START SOURCE TEXT
PASTOR’S PERSPECTIVE: “DON’T SURRENDER YOUR DREAM-WHISTLING THROUGH THE TOMBSTONES!”
By: Ron Woodrum
In his great classic The City of God Augustine describes our condition on earth as a form of citizenship in two cities, the city of man and the City of God. The lure of the city of man often silences the summons of the call of the City of God. Earth’s city is visible, solid, apparent to our senses and always alluring. God’s city, by contrast, appears hidden, uncertain and very far away. But appearances are deceptive, for the City of God is the real, the substantial and the lasting, while the city of man proves fleeting and vain. Next to the immediacy of the city of man, which promises to meet our needs right now, God’s promise does not seem like much. But when broken promises of the city of man are strewn like cast-off baubles in the ash heaps of life, it means everything to know that we can know God, and in knowing Him find the one thing, above all other things, that our hearts long for! Those truths caused Augustine to say, “We are restless until we find our rest in thee Oh God!” That is what C.S. Lewis called “the secret signature of the human soul”. In his book The Problem of Pain, he wrote, “There have been times when I think we do not desire heaven: (intimate relationship with God); but more often I find myself wondering whether, in our heart of hearts we have ever desired anything else…it is the secret signature of each soul, the incommunicable and unappeasable desire, the thing we desired before we met our wives or made our friends or chose our work and which we shall still desire on our deathbeds, when the mind no longer knows wife or friend or work….All your life an unattainable ecstasy has hovered just beyond the grasp of your consciousness. The day is coming when you will wake to find, beyond all hope, that you have finally attained it!”
C.K. Chesterton contrasted the lack of such signature in animals, with the image of it in humankind. He wrote, “who has ever found an ant hill decorated with statues of celebrated ants? Who has seen a bee hive carved up with images of gorgeous queens of old?” But man does those things! He continues, “The fact that apes have hands is far less interesting to the philosopher than the fact that having hands he does nothing with them! He does not play knuckle-bones or the violin; does not carve marble or mutton; People talk of barbaric achitecture and debased art. But elephants do not build colossal temples of ivory even in a rococo style; camels do not paint even bad pictures, even though they are equipped with enough material out of which they could make many camel’s hair brushes!” Blaise Pascal highlighted this unique signature of the soul too when he said, “The greatness of man is so evident that it is even proven by his wretchedness. For what in animals is called nature we call wretchedness in man; by which we recognize that, his nature now being like that of animals, has fallen from a better nature which once was his. For who is unhappy at not being a king except a deposed king!” (Pensees). Fallen man is a deposed King. We were made for fellowship with God. Not just any fellowship with God. God is to be our number one passion. Even as Christians who love God we often let the city of man take priority and rob us of experiencing the fullness we should be enjoying with Him every day of our lives. That is why, as Emerson said, “we live lives of quiet desperation”. C.S. Lewis also called that “man’s inconsolable secret”. He wrote in The Weight of Glory, “We should hardly dare to ask that any notice be take of ourselves. But we pine. The sense that in this universe we are treated as strangers, the longing to be acknowledged, to meet with some response, to bridge some chasm that yawns between us and reality, is part of the inconsolable secret…our life-long nostalgia, our longing to be reunited with something in the universe we now feel cut off from, to be on the inside of some door which we have always seen from the outside, is no mere neurotic fantasy, but the truest index of our real situation. And to be at last summoned inside would be both glory and honor beyond all of our merits and also the healing of that old ache”
END SOURCE TEXT
TASK PROMPT:
Use the pastor's column on the soul's longing for God to answer these questions.
1. Which two cities does Augustine describe in The City of God?
2. In which book did C.S. Lewis write of "the secret signature of each soul"?
3. According to the Chesterton quotation, what do elephants not build?
START EXTRACTED MATERIAL
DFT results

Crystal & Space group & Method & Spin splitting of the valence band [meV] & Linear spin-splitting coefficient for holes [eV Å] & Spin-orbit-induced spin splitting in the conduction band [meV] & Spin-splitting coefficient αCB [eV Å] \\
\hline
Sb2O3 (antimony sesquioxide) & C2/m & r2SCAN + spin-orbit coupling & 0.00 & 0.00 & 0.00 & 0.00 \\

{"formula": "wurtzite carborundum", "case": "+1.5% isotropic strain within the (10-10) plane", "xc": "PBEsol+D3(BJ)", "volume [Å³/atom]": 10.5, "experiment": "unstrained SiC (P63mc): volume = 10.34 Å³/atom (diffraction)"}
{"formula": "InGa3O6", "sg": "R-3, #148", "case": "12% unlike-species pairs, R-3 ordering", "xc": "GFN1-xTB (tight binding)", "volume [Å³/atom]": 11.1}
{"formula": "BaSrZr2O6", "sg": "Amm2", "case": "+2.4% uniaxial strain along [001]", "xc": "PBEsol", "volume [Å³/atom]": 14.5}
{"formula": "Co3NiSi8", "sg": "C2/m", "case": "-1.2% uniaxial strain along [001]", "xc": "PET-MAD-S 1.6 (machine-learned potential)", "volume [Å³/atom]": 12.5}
END EXTRACTED MATERIAL
START EXTRACTED MATERIAL
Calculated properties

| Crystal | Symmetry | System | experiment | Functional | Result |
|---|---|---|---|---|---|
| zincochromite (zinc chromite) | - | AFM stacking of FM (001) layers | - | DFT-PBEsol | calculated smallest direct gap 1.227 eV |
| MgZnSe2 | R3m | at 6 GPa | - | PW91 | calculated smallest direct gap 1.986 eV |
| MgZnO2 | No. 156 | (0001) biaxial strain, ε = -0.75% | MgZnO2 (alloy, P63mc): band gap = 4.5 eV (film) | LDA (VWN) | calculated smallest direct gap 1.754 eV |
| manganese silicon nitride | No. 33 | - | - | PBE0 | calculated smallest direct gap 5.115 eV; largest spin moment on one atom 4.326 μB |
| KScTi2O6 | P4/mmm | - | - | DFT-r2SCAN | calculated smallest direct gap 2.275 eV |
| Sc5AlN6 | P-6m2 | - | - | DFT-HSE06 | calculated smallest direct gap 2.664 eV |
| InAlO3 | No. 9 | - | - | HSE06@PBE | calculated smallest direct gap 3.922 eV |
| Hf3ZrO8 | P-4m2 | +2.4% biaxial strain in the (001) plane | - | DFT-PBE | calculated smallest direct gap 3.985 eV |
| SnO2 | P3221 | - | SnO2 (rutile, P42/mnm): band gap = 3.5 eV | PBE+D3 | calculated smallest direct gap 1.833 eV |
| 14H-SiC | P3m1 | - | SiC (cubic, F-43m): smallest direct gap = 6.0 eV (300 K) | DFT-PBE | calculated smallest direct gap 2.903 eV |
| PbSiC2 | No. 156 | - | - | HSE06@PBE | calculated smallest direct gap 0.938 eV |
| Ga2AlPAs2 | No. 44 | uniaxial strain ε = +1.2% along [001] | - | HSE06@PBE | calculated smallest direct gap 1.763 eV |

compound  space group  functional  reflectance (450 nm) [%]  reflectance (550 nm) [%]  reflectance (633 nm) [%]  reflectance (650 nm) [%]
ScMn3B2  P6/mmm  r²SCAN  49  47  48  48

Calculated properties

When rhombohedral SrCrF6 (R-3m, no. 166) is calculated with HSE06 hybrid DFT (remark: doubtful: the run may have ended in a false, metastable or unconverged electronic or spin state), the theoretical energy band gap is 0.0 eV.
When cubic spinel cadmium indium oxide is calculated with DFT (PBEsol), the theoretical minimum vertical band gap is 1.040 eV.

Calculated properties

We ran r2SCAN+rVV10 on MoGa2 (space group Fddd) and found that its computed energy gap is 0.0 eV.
END EXTRACTED MATERIAL
START EXTRACTED MATERIAL
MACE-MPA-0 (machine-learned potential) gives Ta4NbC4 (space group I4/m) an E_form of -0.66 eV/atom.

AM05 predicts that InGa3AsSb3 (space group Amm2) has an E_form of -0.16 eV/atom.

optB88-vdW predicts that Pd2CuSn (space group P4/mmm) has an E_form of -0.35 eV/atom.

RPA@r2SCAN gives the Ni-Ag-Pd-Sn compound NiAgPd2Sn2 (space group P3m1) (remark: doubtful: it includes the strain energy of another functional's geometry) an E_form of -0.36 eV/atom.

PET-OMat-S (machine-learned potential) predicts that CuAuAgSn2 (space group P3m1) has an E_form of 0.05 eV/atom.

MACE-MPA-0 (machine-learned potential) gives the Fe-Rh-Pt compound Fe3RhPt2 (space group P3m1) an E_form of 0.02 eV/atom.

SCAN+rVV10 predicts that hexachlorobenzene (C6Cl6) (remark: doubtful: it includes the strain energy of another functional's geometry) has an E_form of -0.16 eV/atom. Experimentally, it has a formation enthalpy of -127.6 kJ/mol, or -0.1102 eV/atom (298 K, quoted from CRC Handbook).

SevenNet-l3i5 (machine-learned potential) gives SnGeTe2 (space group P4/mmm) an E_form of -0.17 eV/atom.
END EXTRACTED MATERIAL
EXERCISE OUTPUT:
1. Augustine describes the city of man and the City of God.
2. He wrote of it in The Problem of Pain.
3. Elephants do not build colossal temples of ivory, even in a rococo style.